With its sun-kissed golden stone, small-town feel and splendid setting on the east bank of the Rhône, Arles ranks high among southern France’s loveliest cities. It’s also one of the oldest, with the extraordinary Roman amphitheatre at its heart, Les Arènes, simply the most famous of several magnificent monuments. Originally a Celtic settlement, Arles later became the Roman capital of Gaul, Britain and Spain. For centuries, the port of Arles prospered from trade up the Rhône, especially when enemies blockaded its eternal rival, Marseille. Decline set in with the arrival of the railways, however, and the town where Van Gogh spent a lonely and miserable period in the late nineteenth century was itself inward-looking and depressed.

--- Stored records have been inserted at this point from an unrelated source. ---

Simulation summary

Interstitial Ni in 4H-SiC (space group P63mc) (4H polytype, charge +1, spin 1/2, about Cs symmetry, nucleus: Ni with 4 C at 1.90 to 2.07 Å and 6 Si at 2.22 to 2.37 Å, part of the defect and with the most spin) was studied in DD-PBE0 on HSE06 geometries (remark: not checked against measurements), where its CQ(⁶¹Ni) equals -41.3 MHz.

Within PBEsol on HSE06 geometries, nickel incorporated on the hafnium sublattice (NiHf) in baddeleyite-type HfO2 (charge -1, spin 1/2, about C1 symmetry, nucleus: Ni with 6 O at 1.86 to 2.22 Å, part of the defect and with the most spin) (remark: not checked against measurements; the ground state is unsure) is found to have a CQ(⁶¹Ni) of -37.2 MHz.

Nickel incorporated on the gallium sublattice (NiGa) in wurtzite GaN (space group P6_3mc) (charge -1, spin 1, about C1 symmetry, nucleus: Ni with 4 N at 2.01 to 2.03 Å, part of the defect and with the most spin) was studied in DD-PBE0 on HSE06 geometries (remark: not checked against measurements), where its CQ(⁶¹Ni) equals -36.0 MHz.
InGaZnO4 (amorphous), In atom (bonded to 5 O; 3.42 Å from the defect) at interstitial H (charge -1; as H on metal; nearest metals Zn at 1.7 Å, Ga at 1.8 Å, Zn at 2.7 Å, Ga at 2.9 Å and Zn at 3.0 Å) by DFT (r2SCAN) (remark: such values missed their lab check, which had only other elements; a learned potential made the glass; usually not the lowest form at this charge) => C_Q(¹¹⁵In) -160 MHz, asymmetry ηQ of the quadrupole coupling tensor 0.47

Task: estimate the r²SCAN+rVV10 result for neutral Vac(Ag) in AgZnInSe3 (silver zinc indium selenide) (C2221).
Answer: change in total supercell magnetisation on introducing a vacancy 0.00 μB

First-principles data

We ran r²SCAN (on a learned potential's structures, which DFT didn't relax again where its forces were small, with any size correction from that potential's own relaxations) on CrIn2GeO8 [Amm2] (ion: Cu, by: interstitial, directions: 1) and found that its migration barrier for interstitial Cu is 1.60 eV.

Simulation summary

formula  symmetry  case  method  remark  result
orthorhombic TiMnV4Mo2  Pmmn, no. 59  -0.8% isotropic strain within the (001) plane  SevenNet-l3i5 (machine-learned potential)  -  elastic strain energy 1.218 meV per atom; average in-plane stress (σxx + σyy)/2 (tensile > 0) -1.748 GPa
tetragonal Ba2Pt3CuSn4  P-4m2, no. 115  uniaxial strain ε = +3% along [001]  PET-OMAD-S (machine-learned potential)  -  elastic strain energy 3.614 meV per atom; uniaxial stress σ (positive in tension) 1.679 GPa
orthorhombic La4GeSi3  Pmm2, no. 25  +0.75% isotropic strain within the (001) plane  PET-MAD-S 1.6 (machine-learned potential)  -  elastic strain energy 1.100 meV per atom; average in-plane stress (σxx + σyy)/2 (tensile > 0) 0.906 GPa
hexagonal LaGa2  P6/mmm, no. 191  uniaxial strain ε = -2% along [1-100]  PET-OMat-S (machine-learned potential)  -  elastic strain energy 3.488 meV per atom; uniaxial stress σ (positive in tension) -2.318 GPa
CrCo7  P4/mmm  +3% biaxial strain in the (001) plane, other dimensions held  MACE-MPA-0 (machine-learned potential)  -  elastic strain energy 23.72 meV per atom; average in-plane stress (σxx + σyy)/2 (tensile > 0) 10.63 GPa
Zn6Hg2S6TeSe  Imm2  +1.6% biaxial strain in the (001) plane  Stillinger-Weber (force field)  -  elastic strain energy 3.572 meV per atom; average in-plane stress (σxx + σyy)/2 (tensile > 0) 1.573 GPa
hexagonal FeB  P-6m2, no. 187  under uniaxial strain of +1.5% in the [1-100] direction, other dimensions fixed  MACE-MPA-0 (machine-learned potential)  -  elastic strain energy 2.149 meV per atom; uniaxial stress σ (positive in tension) 5.345 GPa
tetragonal AlMn  P4/mmm, no. 123  -1.2% isotropic strain within the (001) plane  PET-OMat-S (machine-learned potential)  not the ground state; doubtful: it relaxed to a cell whose proportions differ from the given one's by over 8%  elastic strain energy 3.124 meV per atom; average in-plane stress (σxx + σyy)/2 (tensile > 0) -3.211 GPa
rhombohedral NaIn4I5  R-3m, no. 166  +2.4% isotropic strain within the (0001) plane  GGA-PBEsol  -  elastic strain energy 1.933 meV per atom; average in-plane stress (σxx + σyy)/2 (tensile > 0) 0.334 GPa
kyanite (Al2SiO5)  P-1  +2% biaxial strain in the (001) plane  rigid-ion Morse (force field)  doubtful: a label or description may not fit the structure that was computed  elastic strain energy 7.420 meV per atom; average in-plane stress (σxx + σyy)/2 (tensile > 0) 6.311 GPa
Rb2K2AuBr2Cl  P2/m  +2.4% biaxial strain in the (001) plane  PET-OMAD-S (machine-learned potential)  -  elastic strain energy 2.369 meV per atom; average in-plane stress (σxx + σyy)/2 (tensile > 0) 0.428 GPa
monoclinic In3GaTeS3  Pm, no. 6  +1% isotropic strain within the (001) plane  r²SCAN  -  elastic strain energy 0.616 meV per atom; average in-plane stress (σxx + σyy)/2 (tensile > 0) 0.447 GPa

Computed values

compound	symmetry	method	E$_{f}$ [eV per atom]
MgZn3S2Se2	Pmm2	HSE06	-1.05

Simulation summary

1. ZrSi2-type HfGe₂, -4.5% biaxial strain in the (010) plane: DFT-LDA volume 16 Å³/atom; vs observed: unstrained HfGe2 (Cmcm): volume 18.03 Å³/atom (diffraction)
2. tetragonal Na₂InGaSe₄ (space group I-4): PET-OMAD-S (machine-learned potential) volume 28 Å³/atom
3. tetragonal CdHg₂ZnTe₄ (space group P-4m2), -2% biaxial strain in the (110) plane: Stillinger-Weber (force field) volume 32 Å³/atom
4. B20 NiSi, -1.2% uniaxial strain along [111]: DFT (r2SCAN) volume 11 Å³/atom; vs observed: unstrained NiSi (Pnma): volume 12.15 Å³/atom (diffraction)
5. rhombohedral Hg₅SSeTe₃ (space group R3m), +1% uniaxial strain along [0001]: SevenNet-l3i5 (machine-learned potential) volume 34 Å³/atom
6. monoclinic VW (space group P2₁/m): PET-OMAD-S (machine-learned potential) volume 14 Å³/atom
7. orthorhombic TaMo₃Ni₂ (space group Fmm2): SevenNet-l3i5 (machine-learned potential) volume 15 Å³/atom
8. GaSn2 (space group C2/m): DFT-LDA volume 23 Å³/atom
9. monoclinic CdHgZn₂S₄ (space group Cm), -0.75% uniaxial strain along [010]: Stillinger-Weber (force field) volume 22 Å³/atom
10. rhombohedral GeSi₇C₂ (space group R3m): GFN1-xTB (tight binding) volume 18 Å³/atom
11. tetragonal AgCu₂SbTe₄ (space group I-42m), at 4 GPa: DFT (r2SCAN) volume 28 Å³/atom
12. GeSi2 (space group I-4m2): DFT (r2SCAN) volume 21 Å³/atom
Simulation summary

WNi3Cu2 in No. 38 by r2SCAN -> volume 12 Å³ per atom
As2S3 in P-1 by the learned potential PET-MAD, at its own relaxed structure and not DFT's -> MLIP-relaxed volume 26.63 Å³ per atom, MLIP formation energy (MLIP-relaxed structures) -0.159 eV per atom, ML-potential decomposition energy (negative if stable, all structures relaxed with the same potential) -16 meV per atom [experimental value: volume 24.42 Å³/atom (diffraction); As2S3 (amorphous): formation enthalpy -66.9 kJ/mol (298.15 K)]
CsTaS4 in No. 9 by HSE06 -> computed E_g (direct) 2.05 eV, ρ_calc 4.00 g/cm³, E_hull (compound itself excluded from the hull) 19 meV per atom
Nb4Fe4BeAl15 in No. 115 by r2SCAN -> maximum local magnetic moment 2.65 Bohr magnetons, μ_0M 0.00 T, magnitude of the spin polarisation of the Fermi-level density of states 0.00 %, magnetic energy difference ΔE = E_other − E_FM (lowest-energy other order) -62 meV per magnetic atom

First-principles data

Calculations on cobalt substituting for titanium (Co_Ti) (7-fold site) in titanium telluride (Ti₅Te₄) (No. 87) (1 of 15 replaced) with DFT-r2SCAN yield an electronic DOS in a window of about ±0.4 eV centered on the Fermi energy of 0.901 states/eV per atom.

Calculations on bismuth substituting for sulfur (Bi_S) (next to 1 Mo and 2 Ti) in TiMo₃S₂Se₆ (No. 8) (1 of 4 replaced) with HSE06+D3(BJ) yield an electronic DOS in a window of about ±0.4 eV centered on the Fermi energy of 0.211 states/eV per atom.

Calculations on a neutral uranium vacancy (V_U) in cesium uranium silver selenide (CsUAgSe₃) (No. 63) (36-atom simulation cell) with DFT-PBEsol yield an electronic DOS in a window of about ±0.4 eV centered on the Fermi energy of 0.689 states/eV per atom, a spin polarization around the Fermi energy of 92.87 %, a net spin magnetisation per cell of 6 μ_B and a largest local spin magnetic moment μ_spin of 1.688 μ_B.

With HSE03, we obtain for lead substituting for indium (Pb_In) (next to 2 In and 8 Sb) in In₆AsSb₅ (No. 99) (1 of 12 replaced) an electronic DOS in a window of about ±0.4 eV centered on the Fermi energy of 0.307 states/eV per atom.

Crystal  Symmetry  Functional  Remark  Formation enthalpy [eV/atom]
Al4AsSb3  R3m  TPSS  doubtful: it includes the strain energy of another functional's geometry  -0.19
tetragonal BaRbCl3  P4/mbm  vdW-DF-cx  doubtful: it includes the strain energy of another functional's geometry  -2.65
WRe2S2Se4  P3m1  r2SCAN+D3(BJ)  -  -0.39
monoclinic Sb2STe2  C2/m  DFT-LDA  doubtful: it includes the strain energy of another functional's geometry  0.03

First-principles data

Formula; Case; Method; Remark; Energy of the final state with respect to the neutral passivated site alone and a free NH3 molecule [eV]
Si dangling bond (two Si and one O back bonds) near the interface of HfO2 on Si(001) with a SiO2 interlayer; 0.5 Å into the Si from interface 4, the lower (001) face of Si against SiO2, total charge 0, reaction: Si-H + NH3 → Si-NH2 + H2; r²SCAN+rVV10; "one path at one site in one model; the products have a lower arrangement; not checked against measurements"; -0.14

r²SCAN predicts that Ba$_8$RhPdAu$_2$ (space group P2/m, monoclinic) has a Ba 5p PDOS per atom integrated over occupied states of 6.0, an occupied Ba 5p band center relative to the Fermi level of -14.35 eV, a Rh 4d PDOS per atom integrated over occupied states of 9.1, an occupied Rh 4d band center relative to the Fermi level of -1.80 eV, a Pd 4d PDOS per atom integrated over occupied states of 9.7 and an occupied Pd 4d band center relative to the Fermi level of -2.88 eV.

r2SCAN+rVV10 predicts that RbNaMg$_2$As$_2$ (space group P4mm, tetragonal) has a basal-plane hole effective mass of 0.54 mₑ and a hole eff. mass (c direction) of 12 mₑ.

r2SCAN shifted to the HSE06 gap predicts that Ba2Nb2O7 (space group Cmc21) has a refractive index for 589 nm light polarised parallel to the a-axis of 2.13, a RI at 589 nm (along b) of 2.10 and a refractive index along the c axis at 589 nm of 2.16.

r2SCAN+U gives orthorhombic yttrium chromite a shear modulus μ of 106 GPa, a modulus of elasticity of 272 GPa, a ν of 0.28, a ρ of 5.73 g/cm³, a K of 206 GPa and a universal anisotropy of 0.13. Measurements on it find a density of 5.746 g/cm³ (perovskite, from unit-cell volume) and a bulk modulus of 208 GPa (GdFeO3-type perovskite, isothermal, from high-pressure compression).

r2SCAN+rVV10 predicts that CsLaMgSe₃ (space group Cmcm) has a formation energy from the elements of -1.9 eV atom⁻¹.

r2SCAN+U gives CaCu(SeO$_3$)$_2$ (calcium copper selenite) (space group C2/c, monoclinic) a ⟨V$_{Bader}$⟩(Ca) of 12.2 Å³, a ⟨V$_{Bader}$⟩(Cu) of 10.9 Å³, a ⟨V$_{Bader}$⟩(Se) of 14.5 Å³ and a ⟨V$_{Bader}$⟩(O) of 14.9 Å³.

r²SCAN predicts that tetragonal LaPt$_2$Ge$_2$ has a formation energy from the elements of -1.0 eV atom⁻¹.

r2SCAN+U gives rhombohedral perovskite lanthanum cobalt oxide a La 5d PDOS per atom integrated over occupied states of 1.1, an occupied La 5d band center relative to the valence band maximum of -2.72 eV, a La 4f PDOS per atom integrated over occupied states of 0.2, an occupied La 4f band center relative to the valence band maximum of -1.80 eV, a Co 3d PDOS per atom integrated over occupied states of 7.0 and an occupied Co 3d band center relative to the valence band maximum of -2.74 eV.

When Fr2GeF6 [Fm-3m] is calculated with hybrid DFT (HSE06), the static dielectric constant is 6.1.
We ran r²SCAN+rVV10 on Lu2SnTe4 [Fd-3m] and found that its static dielectric constant is 17.3.
We ran DFT (r2SCAN) on rock-salt CsF [Fm-3m] and found that its static dielectric constant is 8.4. In experiments on CsF (Fm-3m), the static permittivity is 8.08 (293 K).
When SrZrN2 [P63/mmc] is calculated with r²SCAN+rVV10, the static dielectric constant is 77.8.
We ran DFT (PBEsol) on CaO6SrZr2 [P4_2mc] and found that its static dielectric constant is 42.6.
When BF4Rb [I4_1/amd] is calculated with r²SCAN+rVV10, the static dielectric constant is 4.3.
We ran r²SCAN+rVV10 on ClCoTe [C2/m] and found that its static dielectric constant is 12.3.
We ran hybrid DFT (HSE06) on molybdomenite (O3PbSe) and found that its static dielectric constant is 28.9.
When BrHOZn [Pna2_1] is calculated with r²SCAN+rVV10, the static dielectric constant is 6.1.
When ClNbO4 [P2_1] is calculated with r²SCAN+rVV10, the static dielectric constant is 36.3.
We ran DFT (r2SCAN) on Li2Ge2O5 [Ccc2] and found that its static dielectric constant is 5.8.
We ran r²SCAN+rVV10 on I2Sn [Pnma] and found that its static dielectric constant is 24.2.
We ran DFT (r2SCAN) on Cs2F5Ga [P4/mmm] and found that its static dielectric constant is 5.8.
We ran DFT (r2SCAN) on Ba2F6Mg [P-3m1] and found that its static dielectric constant is 12.0.
We ran DFT (r2SCAN) on Ca2Nb2O7 [Cc] and found that its static dielectric constant is 99.5. In experiments on Ca2Nb2O7 (phase not stated), the static permittivity is 46.
We ran DFT (r2SCAN) on BLiO2 [Cmc2_1] and found that its static dielectric constant is 4.9.
When GeHg2Se4 [I-4] is calculated with r²SCAN+rVV10, the static dielectric constant is 17.3.
We ran r²SCAN+rVV10 on Na2O2 [Cmce] and found that its static dielectric constant is 4.9.
When BeNaP [P4/nmm] is calculated with DFT (r2SCAN), the static dielectric constant is 11.9.
When O8Sr2Ti3 [C2/m] is calculated with DFT (r2SCAN), the static dielectric constant is 85.9.
We ran r²SCAN+D4 on zircon-type BNbO4 and found that its static dielectric constant is 16.6.
We ran DFT (r2SCAN) on F4O12Te7 [P1] and found that its static dielectric constant is 17.0.
We ran DFT (r2SCAN) on As2K2Pt [Cmcm] and found that its static dielectric constant is 12.9.
We ran r²SCAN+D4 on TeS [P3221] and found that its static dielectric constant is 11.8.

Thankfully, however, Arles today is pleasantly laidback – at its liveliest on Saturdays, when Camargue farmers come in for the weekly market – and a delightful place simply to stroll around. Its compact central core, tucked into a ninety-degree curve in the river, is small enough to cross on foot in a few minutes. While ancient ruins are scattered everywhere, the heart of the Roman city, the place du Forum, remains the hub of popular life. Medieval Arles, on the other hand, is centred on what’s now the place de la République, the pedestrianized site of both the Cathédrale St-Trophime and the hôtel de ville. The one area where the city’s former walls have survived lies to the east, in a quiet and attractive little corner. Sadly, the riverfront, once teeming with bars and bistros, was heavily damaged during World War II.